After attending the Alaska Energy Authority's (AEA) presentation on the Susitna dam project on June 4, it is abundantly clear that the state is wasting time and money on the Susitna Watana Dam Project while drowning out the voice of Alaskan residents.
Billed as "open houses" and community meetings, it was clear that AEA's real goal of this event was to show off slick promotional posters and simulations--not to hear what the community had to say about this egregious and expensive project. If the agency expected Alaskans to be wowed by these high-dollar materials and buy into the Susitna dam, they couldn't have been more wrong. The tone in the room was clear: Alaskans are angry and eager to speak out against this project.

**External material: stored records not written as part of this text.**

First-principles data

With r2SCAN, we obtain for a Ga atom (bonded to 5 O; 2.60 Å from the defect) at interstitial H (charge -1; as a hydroxyl; nearest metals Ga at 2.6 Å, Ga at 2.6 Å, Zn at 3.1 Å, Zn at 3.1 Å and Zn at 3.2 Å) in melt-quenched amorphous InGaZnO4 (quench rate 3 K/ps) (remark: not checked against measurements; a learned potential made the glass; metals trap two of the electrons, and in HSE06 such forms are almost never as stable as charge +1; includes a lasting rearrangement of the glass; without the cell's charged background, about 0.2 eV higher per unit of positive charge; with the core hole its sign may differ) an initial-state Ga 1s binding-energy shift (relative to its element's mean in the defect-free film) of -0.04 eV and an initial-state Ga 1s binding-energy shift (relative to the same atom without the defect) of 0.04 eV.
Calculations on a Ga atom (bonded to 6 O; 3.47 Å from the defect) at an O vacancy holding one H (charge -1; as H on metal; the missing O was bonded to 3 Ga; nearest metals Ga at 1.3 Å, Ga at 1.6 Å, Ga at 2.6 Å, Ga at 3.5 Å and Ga at 3.5 Å) in amorphous form of Ga2O3 with r2SCAN (remark: not checked against measurements; a learned potential made the glass; metals trap two of the electrons, and in HSE06 such forms are almost never as stable as charge +1; without the cell's charged background, about 0.2 eV higher per unit of positive charge; with the core hole its sign may differ) yield an initial-state Ga 1s binding-energy shift (relative to its element's mean in the defect-free film) of 0.00 eV and an initial-state Ga 1s binding-energy shift (relative to the same atom without the defect) of -0.31 eV.
Calculations on a Ga atom (bonded to 5 O and 1 H; to 4 O without the defect; 1.81 Å from the defect) at interstitial H (charge -1; as H on metal; nearest metals Ga at 1.5 Å, Ga at 1.8 Å, Ga at 3.0 Å, Ga at 3.1 Å and Ga at 3.2 Å) in amorphous Ga-Zn oxide (Ga:Zn = 5:1) with r2SCAN (remark: not checked against measurements; a learned potential made the glass; usually not the lowest form at this charge; without the cell's charged background, about 0.2 eV higher per unit of positive charge; with the core hole its sign may differ) yield an initial-state Ga 1s binding-energy shift (relative to its element's mean in the defect-free film) of -0.20 eV and an initial-state Ga 1s binding-energy shift (relative to the same atom without the defect) of -0.33 eV.
With r2SCAN, we obtain for a Ga atom (bonded to 5 O; to 4 O without the defect; 3.90 Å from the defect) at an O vacancy holding one H (charge +1; as H on metal; the missing O was bonded to 3 Ga; nearest metals Ga at 1.7 Å, Ga at 2.0 Å, Ga at 2.2 Å, Ga at 3.5 Å and Ga at 3.5 Å) in amorphous In-Ga-Zn-O (In:Ga:Zn = 1:3:2) (remark: not checked against measurements; a learned potential made the glass; without the cell's charged background, about 0.2 eV higher per unit of positive charge; with the core hole its sign may differ) an initial-state Ga 1s binding-energy shift (relative to its element's mean in the defect-free film) of 0.54 eV and an initial-state Ga 1s binding-energy shift (relative to the same atom without the defect) of 0.55 eV.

Simulation summary

Within r2SCAN meta-GGA, the aluminum-terminated CsCl-type NiAl(100) surface after adsorption of one sulfur atom per cell (lateral cell area of 131 Å²) is found to have a mean Al-S bond length between added atoms and substrate of 2.53 angstrom.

DFT results

At the DFT (PBE) level, the (001) facet of arsenopyrite iron arsenide sulfide (10.5 Å slab) (remark: doubtful: it includes the strain energy of another functional's geometry) shows a surface energy of 1.30 J/m². According to MACE-MPA-0+D3(BJ) (machine-learned potential), the (001) surface of ScAlO3 (C2/m) (19.2 Å film) has a surface energy of 1.34 J/m². At the DFT (r2SCAN) level, a neutral S vacancy (VS) (site 2 of 4) in TaMo2ReS8 (Pmm2) (24-atom supercell, elemental reference states) (remark: doubtful: it includes the strain energy of another functional's geometry) shows a defect formation energy of 3.10 eV. At the DFT (LDA) level, a 2D sheet of MoAsI (R3m) (thickness of 3 layers) shows a density of states within about 0.2 eV of the Fermi level of 0.445 states/eV per atom. According to MACE-MPA-0 (machine-learned potential), the (010) surface of ZrTa2C3 (Pmmn) (9.1 Å film) has a surface energy of 1.94 J/m². At the DFT (PBE) level, TaW$_2$Ru$_9$ (P-3m1) (remark: doubtful: it includes the strain energy of another functional's geometry) shows an energy of formation of -0.07 eV per atom. At the LAK level, WMo3N4 (P-6m2) shows a density of states within about 0.4 eV of the Fermi level of 0.350 states/eV per atom. At the DFT (LDA) level, Br substituting for Te (site 1 of 2) in a sheet of MoSeTe (12.5% Br) (remark: doubtful) shows a work function of 5.07 eV.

r²SCAN+rVV10 gives MgNi4S5 [Amm2] a mass density of 4.62 g/cc, an energy relative to competing phases of 79 meV/atom, a cohesive energy of 4.35 eV atom⁻¹ and a DOS at the Fermi level of 0.33 per eV per atom.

crystal  space group  system  functional  theoretical bandgap energy [eV]
La2Fe2Al2C  C2/m  -  MS-PBEl  0.00
Mg2InGa3O8  R-3m  -  HSE06  4.45
CdMg2SO2  Cm  -  DSH  2.47
InScN2  I-42d  same cell size and shape as InGaN2  revTPSS  2.01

While AEA's project manager tried to cut the comment period short, we had plenty to say on June 4, and we have plenty to say now. Alaskans cannot stand by and watch AEA spend billions of our state dollars on yet another mega project that we can't afford.
Since 2011, the AEA has spent hundreds of millions on studies, and apparently multimedia simulations and propaganda. Worse yet is the fact that Alaskans haven't been given a genuine opportunity to voice our opinion on a project that will cost us more than $5 billion.
We all need energy to power our homes and businesses, but the Susitna Dam project is too expensive and will stall out other energy projects that are less risky, more effective, and can come online sooner.
Megadams are a relic of the past, not a viable energy source of the future. This project failed in the 80's, and it will fail again, because it is simply bad for Alaska. This proposed 735-foot dam would drown out 24,000 acres of prime hunting grounds, and threaten one of Alaska's most prized natural resources--wild salmon.
As an avid angler, I do not want to see a place Alaskans go to fish and hunt submerged under water. Wasting money on an outdated energy project that threatens the rich natural resources we have built our community around would be a monumental and irreversible mistake.
We just have to look south to see what lies ahead if we allow the Susitna dam to be built. Nearly every river in the Lower 48 has been dammed. As a result, nearly every wild salmon stream in the Lower 48 is listed under the Endangered Species Act and Alaska now supports the vast majority of the Pacific Coast fishery.
Unfortunately, not a single effort to recover a dammed salmon stream has resulted in a de-listing from the Endangered Species Act. In fact, public utilities and community groups now take down dams at a rapid pace in an attempt to restore what they have lost.
Here in Alaska we have the opportunity to learn from mistakes made in the Lower 48; this means saying no to a project that we know will destroy valuable hunting and fishing habitat.
Instead of spending millions upon millions of dollars studying the Susitna Dam Project and making flashy presentations, the AEA and State of Alaska should take a moment to listen to those of us who live, hunt and fish here. If they did, they would find that Alaskans overwhelmingly oppose this wasteful project. It's time to start looking for more sensible energy alternatives.
Eric Booton is an avid fisherman and outdoorsman who lives in Anchorage. He enjoys salmon and trout fishing in the Susitna Valley every summer.